As consumers continue to demand a faster, easier checkout experience, there is an increased opportunity for fraudulent activity with reduced consumer authentication and verification. Never before has it been so critical for processors, issuers and merchants to deliver effective solutions in a highly secure environment.
New hardware and software solutions aim to combat these attacks. Unfortunately, some new technology offerings have simply steered fraudsters to different channels.
For example, the EMV rollout in the U.S. had its share of challenges, including inconsistent customer experiences, which led to longer transaction times and frustrated consumers. In some instances, immediately following the rollout, consumers actually left their cards behind in the POS devices, which created even more lost/stolen cases.

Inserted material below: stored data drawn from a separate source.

Machine-learning estimates for possibly hypothetical materials

Cd2SeTe(001) covered by Sn / ML-r²SCAN / specific interfacial energy: 0.3 J/m^2
InP(001) covered by ErS / ML-r²SCAN / specific interfacial energy: 0.1 J/m^2
O-terminated diamond(111) covered by Cr3Ge / ML-r²SCAN / specific interfacial energy: -3.9 J/m^2
GaN(10-10) covered by YIr2 / ML-r²SCAN / specific interfacial energy: 1.2 J/m^2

# Machine-learning estimates for possibly hypothetical materials (not simulated directly)

ML-HSE06 predicts that Pb2BiKCl6 (space group #24) has an estimated band gap of 3.13 eV.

# Machine-learning estimates for materials that may not exist (not simulated directly)

Bi4PdMn (P4/mmm, #123) by ML-r2SCAN+rVV10 -> L* 83.4
Pd3Ag8Cu3Y2 (P-3m1, #164) by ML-DFT-r2SCAN -> L* 81.4
Hf3NS2 (P-3m1, #164) by ML-DFT-r2SCAN -> L* 87.6
Cr2Ni6AsAu3 (Cmcm, #63) by ML-DFT-r2SCAN -> L* 81.4
Zn6PtPdBa2 (Fm-3m, #225) by ML-DFT-r2SCAN -> L* 71.8
MnTa6Te4 (Cmcm, #63) by ML-DFT-r2SCAN -> L* 75.0
AgPt4Ca2Sb3 (R-3m, #166) by ML-DFT-r2SCAN -> L* 75.0
Zr2Al3Pt2 (Cmmm) by ML-DFT-r2SCAN -> L* 78.5
InPd2Sb3 (Cm, #8) by ML-DFT-r2SCAN -> L* 83.5
Co3GaNi4Ca2 (P-4m2, #115) by ML-DFT-r2SCAN -> L* 81.9
Ru2PdGa15 (Pm-3m, #221) by ML-DFT-r2SCAN -> L* 82.0
Sr3PaSb2Pd16 (I222, #23) by ML-DFT-r2SCAN -> L* 78.0
NiFe4Si (I422, #97) by ML-DFT-r2SCAN -> L* 79.7
CePbCa2Te4 (P2/m, #10) by ML-r2SCAN+rVV10 -> L* 60.5
CaZrC4 (I-4m2, #119) by ML-DFT-r2SCAN -> L* 76.1
Mn4Ta5Zn (P4/mmm, #123) by ML-DFT-r2SCAN -> L* 80.6
Nb6Ca (Cmcm, #63) by ML-DFT-r2SCAN -> L* 80.6
Ca2YNi9 (R-3m) by ML-DFT-r2SCAN -> L* 82.0
Zr2CN (P4/mmm, #123) by ML-DFT-r2SCAN -> L* 57.3
Co6CrAl2 (Amm2, #38) by ML-DFT-r2SCAN -> L* 81.2
Ni2Sr2GeP (Aem2, #39) by ML-DFT-r2SCAN -> L* 73.0
In2Zn4Ca15Si6C3 (R-3m, #166) by ML-DFT-r2SCAN -> L* 73.2
CdSc5Se6 (C2/m, #12) by ML-DFT-r2SCAN -> L* 54.4
GaPt6V (P4/mmm, #123) by ML-DFT-r2SCAN -> L* 83.7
Surrogate-model predictions for known or invented materials:

According to an ML model of a learned potential, amorphous Pd82Sc18 oxide has a density of 4.20 g/cm³.

According to an ML model of a learned potential, a-SiBOx (Si:B = 69:31) has a density of 2.20 g/cm³.

At the ML model of a learned potential level, amorphous As20Ga7Se50Sb23 shows a density of 4.94 g/cm³.

At the ML model of a learned potential level, a-Ge–Te–Se (56 at.% Ge, 5 at.% Te and 39 at.% Se) shows a density of 4.76 g/cm³.

According to an ML model of a learned potential, amorphous germanium tantalum oxide (Ta/(Ge+Ta) = 0.04) has a density of 3.30 g/cm³.

At the ML model of a learned potential level, amorphous Al47Si47La6 oxide shows a density of 2.76 g/cm³.

According to an ML model of a learned potential, amorphous Mg58Cu33La9 oxide has a density of 3.80 g/cm³.

At the ML model of a learned potential level, a-Ga–Se (31 at.% Ga and 69 at.% Se) shows a density of 4.46 g/cm³.

According to an ML model of a learned potential, amorphous Sc53Si47 oxide has a density of 3.03 g/cm³.

According to an ML model of a learned potential, amorphous Si58La42 oxide has a density of 4.16 g/cm³.

At the ML model of a learned potential level, a-Ge–As–Se–S (22 at.% Ge, 2 at.% As, 45 at.% Se and 31 at.% S) shows a density of 3.28 g/cm³.

According to an ML model of a learned potential, amorphous Ti51Se49 oxynitride with 30% N has a density of 4.27 g/cm³.

According to an ML model of a learned potential, amorphous Ge43Si18Se39 has a density of 4.19 g/cm³.

According to an ML model of a learned potential, amorphous As53La47 oxide has a density of 5.02 g/cm³.

According to an ML model of a learned potential, a-Mg–Ge–Te (9 at.% Mg, 30 at.% Ge and 61 at.% Te) has a density of 5.19 g/cm³.

According to an ML model of a learned potential, a-As–Se–S (24 at.% As, 62 at.% Se and 14 at.% S) has a density of 3.91 g/cm³.

According to an ML model of a learned potential, a-AlSiYOx (Al:Si:Y = 47:33:20) has a density of 3.17 g/cm³.

At the ML model of a learned potential level, a-SiLaSrOx (Si:La:Sr = 45:42:13) shows a density of 4.53 g/cm³.

According to an ML model of a learned potential, a-Ga–Ge–Sb–Se (8 at.% Ga, 15 at.% Ge, 16 at.% Sb and 61 at.% Se) has a density of 4.69 g/cm³.

At the ML model of a learned potential level, amorphous Y44Sb35Mg21 oxide shows a density of 4.68 g/cm³.

At the ML model of a learned potential level, amorphous Sb30B17Se53 shows a density of 4.66 g/cm³.

At the ML model of a learned potential level, amorphous Si61Sc15Y14Ti10 oxide shows a density of 2.93 g/cm³.

According to an ML model of a learned potential, amorphous Sr64As19Al17 oxide has a density of 4.13 g/cm³.

According to an ML model of a learned potential, amorphous Si69Y24Al7 oxynitride with 12% N has a density of 3.11 g/cm³.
# ML estimates for real and hypothetical materials (not simulated directly)

compound; space group; theory; remark; result
Si0.28125Ge0.71875/Si0.4375Ge0.5625 on Si0.5Ge0.5(001); -; ML-HSE06+SOC; this method failed a lab check; conduction-band offset (Si0.4375Ge0.5625 minus Si0.28125Ge0.71875) -0.09 eV
Be2CdSeTe2; Cmc2_1, #36; ML-DFT-HSE06; -; estimated bandgap 2.95 eV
formula	symmetry	method	interband imaginary permittivity ε″ at 3 eV
AgTaMoS4	Cm, monoclinic	ML-r2SCAN+rVV10	10
Ti2MoIn	P4/mmm	ML-r²SCAN	22
MgFe4Ru5	P4/mmm, tetragonal	ML-r²SCAN	22
Ag5Ge4	I4/mmm	ML-r²SCAN	11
# Neural-network predictions for possibly hypothetical materials (not simulated directly)

At the ML-r2SCAN+rVV10 level, C8H16Br2O4Pu (P-1) shows a distance to the next valence band of its spin of 0.024 eV. At the ML-r2SCAN+U+rVV10 level, monoclinic ordered CrBr0.5Cl1.5 (Pm) shows a distance to the next valence band of its spin of 0.059 eV. At the ML-r2SCAN meta-GGA level, cubic Al4GaCuO8 (F-43m) shows a distance to the next valence band of its spin of 0.000 eV. At the ML-r2SCAN+rVV10 level, triclinic V3U2Cs4Te12P (P-1) shows a distance to the next valence band of its spin of 0.034 eV. According to ML-r2SCAN+U, monoclinic Mn5MgGe4O16 (Pm) has a distance to the next valence band of its spin of 0.154 eV. At the ML-r2SCAN+U level, Fe2In9Si4O24 (C2/m) shows a distance to the next valence band of its spin of 0.825 eV. At the ML-r2SCAN+U+rVV10 level, monoclinic MgCr2NaCl8 (P2/m) shows a distance to the next valence band of its spin of 0.502 eV. According to ML-r2SCAN+U, Mg2MnSeS2O12 (P321) has a distance to the next valence band of its spin of 0.015 eV. At the ML-r2SCAN+U level, triclinic MnZnLa2O6 (P-1) shows a distance to the next valence band of its spin of 0.038 eV. According to ML-r2SCAN+U, tetragonal V2Mn2BaO8 (I41/acd) has a distance to the next valence band of its spin of 0.000 eV. At the ML-r2SCAN+U level, orthorhombic Pt3FeO6 (Cmmm) shows a distance to the next valence band of its spin of 0.660 eV. According to ML-r2SCAN+U, monoclinic AsMn2InO6 (Pc) has a distance to the next valence band of its spin of 0.035 eV. According to ML-r2SCAN+U, monoclinic PbCo2GaMg3O8 (C2/c) has a distance to the next valence band of its spin of 0.029 eV. At the ML-r2SCAN meta-GGA level, triclinic AgCd2Cr4TiO16 (P1) shows a distance to the next valence band of its spin of 0.484 eV. At the ML-r2SCAN meta-GGA level, monoclinic UTl2Li2Se4 (C2/m) shows a distance to the next valence band of its spin of 0.204 eV. According to ML-r2SCAN+U, Co2Ti2Ga2O9 (Pbam) has a distance to the next valence band of its spin of 0.001 eV.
{"formula": "Mg5Cr4Sb3Ir3Au4", "sg": "I-4", "xc": "ML-r²SCAN", "ħω_p [eV]": 2.3}
{"formula": "In0.75Al0.25As0.875Sb0.125/In0.5Al0.3125Ga0.1875P interface, strained to Ge (110)", "xc": "ML-HSE06+SOC", "remark": "this method failed a lab check", "conduction band step from In0.75Al0.25As0.875Sb0.125 to In0.5Al0.3125Ga0.1875P [eV]": 0.6}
Estimates, from a fitted model

# ML-estimated static dielectric constant ε_s; ML-estimated fundamental band gap [electron-volts]
HfN2.9716P0.2584 | 18 2.9
KCd2Ga3N7 | 12 2.0
BeAlSiO4.54S0.46H | 5.9 7.1
Ba3PbCdO6 | 19 2.3
calcium barium manganese oxide Ca0.8Ba0.2MnO3 | 36 1.6
KNaSi3SnH4O11 | 6.4 5.0
thallium ytterbium oxide TlYbO2 | 23 2.9
Ba2DyNbCe0.0054Nd0.0126O6.04 | 41 3.8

{"compound": "Sr2MgBr6", "space_group": "P-3m1", "system": "(0001) surface, from the bulk band edges", "method": "ML-r2SCAN meta-GGA", "ionization energy [eV]": 7.46}
{"compound": "TiCs15Se8S16", "space_group": "P41212", "system": "(101) facet, from the bulk band edges", "method": "ML-r2SCAN+rVV10", "ionization energy [eV]": 3.85}
{"compound": "EuSiAs2", "space_group": "I-42d", "system": "(101) surface, from the bulk band edges", "method": "ML-HSE06 hybrid DFT", "ionization energy [eV]": 3.37}
{"compound": "SrSi4O9", "space_group": "P-6c2", "system": "(0001) facet, from the bulk band edges", "method": "ML-HSE06 hybrid DFT", "ionization energy [eV]": 5.79}
{"compound": "UBa2O2N2", "space_group": "I4/mmm", "system": "(100) facet, from the bulk band edges", "method": "ML-r2SCAN meta-GGA", "ionization energy [eV]": 2.43}
{"compound": "PtCoF6", "space_group": "R-3", "system": "(01-12) facet, from the bulk band edges", "method": "ML-HSE06 hybrid DFT", "ionization energy [eV]": 9.30}
{"compound": "V2CrNa3Se6", "space_group": "C2/m", "system": "(100) facet, from the bulk band edges", "method": "ML-HSE06 hybrid DFT", "ionization energy [eV]": 5.03}
{"compound": "AlFeO3", "space_group": "R-3", "system": "(01-12) facet, from the bulk band edges", "method": "ML-r2SCAN+U", "ionization energy [eV]": 6.49}
{"compound": "GaTiTaO6", "space_group": "P42nm", "system": "(101) surface, from the bulk band edges", "method": "ML-r2SCAN meta-GGA", "ionization energy [eV]": 7.24}
{"compound": "Ag2SeS3", "space_group": "P1", "system": "(-122) surface, from the bulk band edges", "method": "ML-r2SCAN meta-GGA", "ionization energy [eV]": 5.52}
{"compound": "Ba3GeS5", "space_group": "I4/mcm", "system": "(321) facet, from the bulk band edges", "method": "ML-HSE06 hybrid DFT", "ionization energy [eV]": 4.70}
{"compound": "double perovskite TaLa2LiO6", "system": "(10-1) facet, from the bulk band edges", "method": "ML-r2SCAN meta-GGA", "ionization energy [eV]": 6.28}
{"compound": "Cd3Zn2Mg3Ca2O10", "space_group": "P21/m", "system": "(201) facet, from the bulk band edges", "method": "ML-HSE06 hybrid DFT", "ionization energy [eV]": 5.49}
{"compound": "RuBi23O37", "space_group": "P1", "system": "(101) facet, from the bulk band edges", "method": "ML-HSE06 hybrid DFT", "ionization energy [eV]": 5.52}
{"compound": "Al7ScY8O24", "space_group": "P-1", "system": "(010) facet, from the bulk band edges", "method": "ML-HSE06 hybrid DFT", "ionization energy [eV]": 7.16}
{"compound": "BAs", "space_group": "P63mc", "system": "(11-20) surface, from the bulk band edges", "method": "ML-r2SCAN meta-GGA", "ionization energy [eV]": 4.74}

As the industry evolves and introduces new technology, we have not yet seen the silver bullet that prevents all fraud attacks. Enter adaptive behavioral analytics. Ten years ago, this capability was viewed as the bright and shiny object with unparalleled possibilities. Yet, few organizations knew how to successfully leverage machine learning.
Financial institutions tend to be slow to adopt technology, contrary to fraudsters, who are becoming even more sophisticated in their approaches. Financial institutions have to enhance their collective technology offering to improve fraud detection and prevention efforts.

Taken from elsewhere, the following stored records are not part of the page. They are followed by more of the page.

Estimates, from a fitted model

# ML-estimated refractive index; ML-estimated static relative permittivity; ML-estimated fundamental band gap [electron volts]
K4B9Se9: 2.20 7.3 2.70
RbNaSeO4: 1.53 6.2 5.05
Cs0.1K0.9Na2BN2: 1.76 10.0 3.06
TlH9Br3N3: 1.78 8.1 3.43
BaKF3: 1.41 8.4 10.03
Tl2Sr2S3O12: 1.70 13.7 5.34
Nb0.68Sb0.32BO4: 2.08 13.3 3.60
Ba3Ta2Cd0.9Ni0.1O9: 2.09 35.6 4.09
La3TeO6F3: 1.85 15.9 4.25
Cu3YSrB5O13: 1.84 9.4 2.65
Rb1.7Cs0.3Ca2Te3O12: 1.79 11.7 3.37
CdN2H6Br2: 1.74 7.0 4.30
RbH2ClO5: 1.46 5.4 7.50
AsN3H9F5: 1.44 4.46 6.34
ZrSrGe3O9: 1.74 9.9 5.16
Rb2H4WO6: 1.60 6.4 4.70
CuCa3ON2: 2.31 14.8 1.26
Pm-3m MgH4NF3: 1.40 5.4 9.37
SrFH0.61Br0.39: 1.71 8.5 5.68
HoYO3: 1.96 17.1 5.82
Cs3C3SnO9F: 1.61 7.2 4.94
ReBr4: 2.49 5.6 1.26
FeHf2NaF11: 1.45 7.3 4.03
TiZnSe3: 3.20 30.7 0.64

Within ML-HSE06+SOC, the Al0.25Ga0.75As0.875Sb0.125/HgxMg1−xS (x = 0.0625) heterojunction grown on ZnSe0.8125Te0.1875(001) (remark: this method failed a lab check) is found to have a ΔEc (Hg0.0625Mg0.9375S relative to Al0.25Ga0.75As0.875Sb0.125) of 0.0 eV.
GaAs0.375P0.625/GaAs0.8125P0.1875 on GaAs(110) was studied in ML-HSE06+SOC (remark: this method failed a lab check), where its ΔEc (GaAs0.8125P0.1875 relative to GaAs0.375P0.625) equals -0.1 eV.
Within ML-HSE06+SOC, the GaAs1−xSbx (x = 0.75)/In0.375Ga0.625As0.75Sb0.25 heterojunction grown on InP(001) (remark: this method failed a lab check) is found to have a ΔEc (In0.375Ga0.625As0.75Sb0.25 relative to GaAs0.25Sb0.75) of -0.5 eV.
the In0.5625Ga0.4375As0.8125P0.1875/InxAl1−xP (x = 0.25) heterojunction grown on GaAs(001) was studied in ML-HSE06+SOC (remark: this method failed a lab check), where its ΔEc (In0.25Al0.75P relative to In0.5625Ga0.4375As0.8125P0.1875) equals 0.3 eV.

# Neural-network predictions

ML-r2SCAN with HSE06's shift gives a-Si$_{0.63}$B$_{0.22}$Al$_{0.15}$O$_{0.965}$N$_{0.567}$ (remark: a learned potential made the glass; this method failed a lab check) an estimated Tauc gap of 5.41 eV.
ML-r2SCAN+rVV10 with HSE06 band edges gives the Au(111)/monoclinic tungsten trioxide-structured WO$_3$(010) interface an electron barrier of 0.19 eV.
ML-DFT-r2SCAN predicts that HgTl$_2$S$_4$ (space group I-4) has an electronic permittivity of 8.3.
ML-r2SCAN+rVV10 predicts that Ag$_2$NPO$_4$ (space group P1) (remark: without LO-TO splitting) has a highest zone-center phonon frequency of 1472 cm-1.
ML-r2SCAN+rVV10 gives amorphous C80Al20 oxide (remark: a learned potential made the glass) a density of 2.63 g/cm³.
ML-DFT-r2SCAN predicts that NdAl5Sn3BiAs3O18 (space group R3m) (at 300 K) has an isotopically pure lattice thermal conductivity of 3.19 W/(m K).
ML-DFT-r2SCAN gives the (010) face of HgIn$_2$Se$_2$ (space group Ibam) a work function of 4.38 eV.
ML-r2SCAN+D4 gives YS$_3$ (space group Cmcm) a bulk modulus of 51.5 GPa.
ML-r2SCAN with HSE06 band edges gives Li at the Ca position (Li$_\text{Ca}$) in Sr$_6$CaZr(BO$_3$)$_6$ (space group R-3) (under the most favorable growth conditions for the defect) (remark: further charges may be stable) a formation energy with Fermi level in mid gap of 0.24 eV.
ML-r2SCAN+rVV10 predicts that MgFeTe$_2$ (space group P-4m2) (remark: without LO-TO splitting) has a highest zone-center phonon frequency of 264 cm-1.
ML-DFT-HSE06 gives Ba3Ta6O11 (space group P-3m1) an estimated band gap of 0.87 eV.
ML-DFT-r2SCAN predicts that the (10-12) face of NiSn (space group P-62m) has a surface energy of 1.25 J/m2.
ML-DFT-r2SCAN predicts that CeScNbNi (space group Cmmm) has an estimated band gap of 0.00 eV.
ML-HSE06 with spin–orbit coupling gives the GaAs$_{1-x}$P$_x$ (x = 0.8125)–AlP heterointerface, coherently strained to (001)-oriented ZnTe (remark: this method failed a lab check) a hole barrier from the first layer into the second of 0.60 eV.
ML-r2SCAN+rVV10 predicts that amorphous 14.9Al$_2$O$_3$–28.7GeO$_2$–28.7ZnO–27.6BaO (mol%) (remark: a learned potential made the glass) has a formation energy of -2.47 eV/atom.
ML-DFT-HSE06 predicts that amorphous 53.4Al$_2$O$_3$–16.1Y$_2$O$_3$–30.5SiO$_2$ (mol%) (remark: a learned potential made the glass) has an estimated gap with tail states of 5.44 eV.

ML-r2SCAN gives K2Zn2ThSe3S2 [Cmcm] an ion-clamped dielectric constant (r²SCAN) of 4.9.
ML-r2SCAN gives BiCa₂AlO₆ [R3] a clamped-ion dielectric permittivity ε(∞) of 4.1.
ML-r2SCAN+U and HSE06 gives Cu₄Pb₃ClF₁₉ [Cm] a clamped-ion dielectric permittivity ε(∞) of 2.7.
ML-HSE06 predicts that La₂Y₂LuGaO₉ [P1̄] has a clamped-ion dielectric permittivity ε(∞) of 3.9.
ML-HSE06 gives MgHgCd₂Te₄ [I4̄] a clamped-ion dielectric permittivity ε(∞) of 7.1.
ML-r2SCAN gives CuZnLuO₃ [R3m] an ion-clamped dielectric constant (r²SCAN) of 4.5.
ML-HSE06 predicts that Sr₃AgSbO₆ [R3̄c] has a clamped-ion dielectric permittivity ε(∞) of 3.6.
ML-HSE06 predicts that Al2Te3 [Pbcn] has a clamped-ion dielectric permittivity ε(∞) of 6.8.
ML-r2SCANh gives LiTi3Al3O11 [P21/c] a clamped-ion dielectric permittivity ε(∞) of 3.8.
ML-r2SCAN gives RbCrOsO6 [P42nm] a clamped-ion dielectric permittivity ε(∞) of 10.
ML-r2SCAN+U and HSE06 predicts that Cs2RbVOF5 [I4mm] has a clamped-ion dielectric permittivity ε(∞) of 2.4.
ML-r2SCAN and HSE06 gives tetragonal LiYF₄ a clamped-ion dielectric permittivity ε(∞) of 2.2.
ML-HSE06 gives Li4AlBO2N2 [Pmmn] a clamped-ion dielectric permittivity ε(∞) of 3.1.
ML-HSE06 predicts that ZnGa₂SeS₃ [P1] has a clamped-ion dielectric permittivity ε(∞) of 5.6.
ML-HSE06 predicts that Rb2KMoF6 [Fm-3m] has a clamped-ion dielectric permittivity ε(∞) of 2.1.
ML-r2SCANh gives Ag₂BeSiS₄ [I4̄] a clamped-ion dielectric permittivity ε(∞) of 5.5.
ML-r2SCAN predicts that MgAl₄H₂₄Ir₃ [P312] has an ion-clamped dielectric constant (r²SCAN) of 3.5.
ML-HSE06 gives Sr₂GeS₂Se₂ [P2₁] a clamped-ion dielectric permittivity ε(∞) of 4.9.
ML-HSE06 gives Na2Li2GaBF10 [Fmm2] a clamped-ion dielectric permittivity ε(∞) of 1.9.
ML-r2SCAN gives ZnGa(CN2)N [Pmn21] a clamped-ion dielectric permittivity ε(∞) of 4.5.
ML-HSE06 predicts that BiSc₃₁O₃₂(O₂)₁₆ [Cm] has a clamped-ion dielectric permittivity ε(∞) of 4.0.
ML-HSE06, on the structure from r2SCAN0 predicts that Sr2TiO4 [Pnma] has a high-frequency dielectric constant (HSE06) of 3.1.
ML-r2SCAN and r2SCAN+rVV10 gives InCl₃ [C2/m] a clamped-ion dielectric permittivity ε(∞) of 3.1.
ML-r2SCAN and r2SCAN+rVV10 predicts that Sn₄TeSe₃S₄ [P3̄m1] has a clamped-ion dielectric permittivity ε(∞) of 9.
ML-r2SCANh predicts that Li₈Bi₂PdO₁₀ [C2/m] has a clamped-ion dielectric permittivity ε(∞) of 4.1.
ML-r2SCAN predicts that Mg₇Al₁₆Sn₇Ge₃N₃₂ [P2₁] has an ion-clamped dielectric constant (r²SCAN) of 5.3.
ML-HSE06 gives Ba2ZnAs2S6 [P21] a clamped-ion dielectric permittivity ε(∞) of 5.1.
ML-r2SCAN predicts that KMg₂GaSe₄ [I4̄2m] has an ion-clamped dielectric constant (r²SCAN) of 4.6.
ML-r2SCAN+U and HSE06 predicts that CaV(NO4)2 [C2/m] has a clamped-ion dielectric permittivity ε(∞) of 3.1.
ML-r2SCAN+U and HSE06 gives Ni4Te3SeO12 [R-3c] a clamped-ion dielectric permittivity ε(∞) of 4.6.
ML-PBEsol predicts that Ge₇SnO₁₆ [I4̄m2] has a clamped-ion dielectric permittivity ε(∞) of 3.5.
ML-HSE06 gives Na₂O₂ [Immm] a clamped-ion dielectric permittivity ε(∞) of 2.3.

Machine learning can stand alone but is most useful when complementing a broader, strategic fraud prevention approach. The right platform can detect unusual behaviors and block fraudulent transactions as they occur, while still allowing real customers to make legitimate transactions without interruptions.
Even with all the advantages machine learning offers, it is really only as good as the data scientists who are building it and the data they obtain for decisioning purposes. In some instances, data scientists have built machine learning systems that worked well in the lab but were ill-equipped to handle the complexities that come with real-time, real-world, enterprise use cases.

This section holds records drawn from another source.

Estimates, from a fitted model

For each compound: ML-estimated low-frequency dielectric constant; ML-estimated thermal conductivity [W/(m K)]; ML-estimated Debye temperature Θ_D [K]; ML-estimated melting point [K]; ML-estimated formation enthalpy [eV/atom]
CaCo0.92Al0.16Si1.42Ge0.5O6 | 9.2 2.7 560 1599 -2.75
Ba2DyTaGd0.0175Sm0.0005O6.04 | 35.0 3.0 417 2843 -3.50
Ca3Sb0.85Te0.15N (Pm-3m) | 22.2 2.6 395 1854 -1.26
LuAgSe2 | 15.6 1.0 192 1427 -1.31
Sr3Ta2ZnO9 | 32.2 2.3 364 2079 -3.14
LiCdF3 | 11.1 2.6 361 1099 -2.69
Ba(MoO3)2 | 15.6 3.2 337 1441 -2.43
CaBaMo2O8 | 9.8 3.0 333 1679 -2.67
Ba2TbVO6 (R-3) | 25.7 2.5 413 2263 -3.27
Zn3Dy2Co2PtO10 (C2/m) | 14.3 2.2 386 1698 -2.07
PF3 | 5.1 1.7 160 184 -2.43
LiSb3PbO9 | 17.5 3.5 414 1431 -1.66
MnAgF3 | 9.8 1.7 294 1032 -2.23
Na3Nb2GaTe4O16 | 19.3 1.1 330 1133 -1.90
V0.05Fe0.2HfS2 | 20.3 1.8 284 1759 -1.63
TlBr3 | 12.1 0.43 104 427 -0.58
PbTi0.7Sn0.3O3 | 408 1.5 304 1372 -2.25
Mg0.71Fe0.29O | 11.9 9 735 2227 -2.65
B6Te3I4O16 | 8.2 2.4 255 796 -1.70
K2Be2Ge2O7 | 6.6 3.2 449 1403 -2.41
Sr4GdB3O10 | 10.7 1.5 408 1780 -3.25
CaTl2Si2O8 | 10.9 2.1 362 1444 -2.32
Na1.34Ag0.66MoO4 | 8.6 1.4 288 977 -1.83
NaBr0.75I0.25 | 6.5 1.5 197 973 -1.75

Estimates, from a fitted model

Typical value at room temperature, ML-estimated band gap of Mg2AgIn0.8Bi0.2Se4: 1.52 electron volts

- Ti6Al4Sb2As9 (I4/mmm): ML-r²SCAN plasma frequency ωp 3.02 eV
- monolayer TiS3 on TiN(110): ML-r2SCAN+rVV10 rigid work of separation 2.75 J m-2
- La6InRh5 (Cmmm, orthorhombic): ML-r²SCAN plasma frequency ωp 3.33 eV
- Na3Mg(CO3)(AsO4) (P21/m, monoclinic): ML-HSE06 optical permittivity ε_opt 2.40
- Hf2(YO4)(VO4) (I-4m2, tetragonal), temperature: 300: ML-r²SCAN isotope-pure κph at room temperature, averaged over directions (BTE, r2SCAN) 4.9 W m-1 K-1
- YTa3Se6 (P6322, hexagonal), Ta-on-Y antisite defect: ML-r2SCAN+rVV10 with HSE06 band edges (remark: further charges may be stable) (+/0) charge transition level above the VBM 0.34 eV
- rhodium, isolated C impurity: ML-r²SCAN heat of solution with respect to the pure elemental solute 1.94 eV
- strontium orthotitanate (I4/mmm, tetragonal), Sr vacancy, growth conditions giving the lowest defect formation energy: ML-r2SCAN with HSE06 band edges (remark: further charges may be stable) defect formation enthalpy with the Fermi energy at midgap 1.96 eV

The “garbage in, garbage out” concept is one of the guiding principles when it comes to machine learning platforms. The technology itself isn’t an all-encompassing solution for any business or consumer challenge, including fraud. Yet, it can aid financial institutions in creating strategies that drive better customer outcomes.
For example, machine learning’s ability to process data in milliseconds protects consumers in a way that doesn’t diminish their collective payment experience. This in turn reduces operational costs for merchants, processors and financial institutions and provides a simpler, more secure customer experience.
Machine learning technology has existed for more than 30 years and is being actively used to uncover customer sentiment down to what books they order online or what music they enjoy. For businesses relying on repeat customers, this has become a critical level of service in the daily lives of their customers.
However, apart from personalizing the customer experience in an e-commerce environment, machine learning has also become an incredibly useful tool in fighting fraud. And while customers continue to enjoy shopping recommendations based off their profiles, machine learning’s role as fraud fighter may be its greatest role yet.